FILE - The upper and lower houses of the Irish Parliament gather at Leinster House, the seat of the Irish Parliament, in Dublin, Ireland, June 14, 2017. Parliament's Lower House is to debate and vote on a bill banning the import of West Bank settlement goods.

Ireland's Senate has passed a bill banning imports of goods and services from Israeli settlements in the West Bank.

If passed by the Lower House of Parliament, Ireland will become the first European Union country to ban settlement goods.

But the bill lacks the support of the Irish government. Foreign Minister Simon Coveney said the ban was logistically impossible to impose because Ireland's trade policies are tied to the EU.
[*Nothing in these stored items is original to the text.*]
trigonal AlInCO (11-20) surface (#156), 3.5 Å thick film / PBEsol / ionization energy: 5.37 eV
tetragonal BaCaPd4As4 (#139) / PBEsol / formation energy: -0.73 eV/atom
monoclinic PtNi6 (#12) / LDA / net magnetic moment: 0.57 μB/atom
fcc Ni (111) surface, 14.0 Å thick film / WC / density of states within about 0.2 eV of the Fermi level: 1.683 states/eV per atom / spin polarisation near the Fermi level: -79.25 % / largest spin moment on one atom: 0.683 μB
hexagonal ordered W0.75Mo0.25Te2 (#187), substitutional As on the Te site (As_Te) (site 1 of 4), x_As = 12.5% / r2SCAN+rVV10 (remark: doubtful: the cells may differ in a second way, such as a distortion that only some of them made, so their differences needn't come from the stated change) / change in volume per atom: -3.761 %
ordered Sb2Se0.5S2.5, 2D sheet / PBEsol+D3(BJ) (remark: doubtful) / electron affinity: 4.56 eV
tetragonal TaNi2 (110) surface (#139), 11.2 Å thick film / WC (remark: doubtful: it includes the strain energy of another functional's geometry) / surface energy: 2.36 J/m2
trigonal WSiC2 (11-20) surface (#156), 6.2 Å thick film / PBE (remark: doubtful: it includes the strain energy of another functional's geometry) / surface energy: 2.10 J/m2
rhombohedral RhCo (10-10) surface (#166), 5.3 Å thick film / PBEsol / net magnetic moment: 1.24 μB/atom
1T-SnSe2 (#164), 2D sheet, number of layers: 1 / PBE+D3 / electron affinity: 5.19 eV; vs observed: SnSe2 (P-3m1): electron affinity 5.18 eV (n-type)
O3-type NaCrS2 (11-20) surface (#166), 3.5 Å thick film / r2SCAN+rVV10 (remark: doubtful: it includes the strain energy of another functional's geometry) / surface energy: 0.80 J/m2
monoclinic MoSeTe (#12) / PET-MAD-S 1.6+D3(BJ) (machine-learned potential) / formation energy: -0.52 eV/atom
Sn5SiGe6 (P3m1), neutral Sn vacancy (site 1 of 5), 36-atom cell, from the pure elements / SCAN (remark: doubtful: it includes the strain energy of another functional's geometry) / formation energy: 2.44 eV
orthorhombic ordered Ge0.5Si0.5O2 (010) surface (#65), 9.2 Å thick film / PBE / ionization energy: 7.68 eV
trigonal ordered InAs0.5Sb0.5 (#156), neutral In antisite on the Sb site (In_Sb), 36-atom supercell at +1% (0001) epitaxial strain / HSEsol (remark: doubtful) / net spin moment of the cell: 0.000 μB
VSn2S2Se4 (C2/m), sheet, 2 layers / PBE+D3(BJ) (remark: doubtful: the cells may differ in a second way, such as a distortion that only some of them made, so their differences needn't come from the stated change) / work function: 5.59 eV
rhombohedral V2CO (11-20) surface (#166), 5.9 Å thick film / PBEsol / mean distance to the nearest neighbour: 1.956 Å / distance between the film's outermost nuclei: 4.637 Å / shortest distance between two atoms: 1.924 Å
beta-Ga2Se3, neutral vacancy on the Ga sublattice (V_Ga) (site 1 of 2), periodic cell with 30 atoms / AM05 (remark: doubtful: the moment doesn't fit the electron count, so bands are partly filled on this k-mesh) / net spin moment of the cell: 0.794 μB / largest spin moment on one atom: 0.191 μB
Mg2HgS2Se (P3m1) / HSE06 / calculated widest gap near the Fermi level: 1.623 eV / calculated gap between filled and empty levels: 1.623 eV
Zr3GeO8 (I-42m), Sc substituting for Zr (4-fold site), 1 in 6 / WC (remark: doubtful: it includes the strain energy of another functional's geometry) / substitution energy: 2.43 eV
tetragonal Ca2Au2Pb (100) surface (#127), 7.8 Å thick film / LDA / mean distance to the nearest neighbour: 2.902 Å / distance between the film's outermost nuclei: 6.201 Å / shortest distance between two atoms: 2.825 Å
tetragonal CuSnO2 (#99) / PBE+D3(BJ) / density of states within about 0.2 eV of the Fermi level: 0.460 states/eV per atom / mean Fermi velocity: 3.193 10⁵ m/s
monoclinic WSeS (#12), substitutional As on the S site (As_S) (site 1 of 2), 1/8 substitution / r2SCAN+rVV10 (remark: doubtful: it includes the strain energy of another functional's geometry) / substitution energy: 2.24 eV
BiSeI (Pnma), (010) surface, 4.2 Å film / LDA / ionization energy: 6.20 eV; vs observed: BiSeI (Pnma): ionisation energy 6.3 eV (approximate, BiOI contamination on sample surface)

"I respect this house and its decision, but respectfully disagree," he told the Senate.

Frances Black, the independent senator who introduced the bill, compared it to early Irish efforts to oppose apartheid in South Africa. Ireland "will always stand on the side of international law, human rights and justice," she said Wednesday.

The vote drew strong condemnation from Tel Aviv. Israel's foreign ministry criticized the Irish Senate for supporting "a populist, dangerous and extremist anti-Israel boycott initiative.''

Israel's foreign ministry spokesman, Emmanuel Nahshon, warned the vote would have "a negative impact on the diplomatic process in the Middle East."

"The absurd in the Irish Senate's initiative is that it will harm the livelihoods of many Palestinians who work in the Israeli industrial zones affected by the boycott," he said.

Palestinian leader Saeb Erekat welcomed the news, calling it a "courageous step."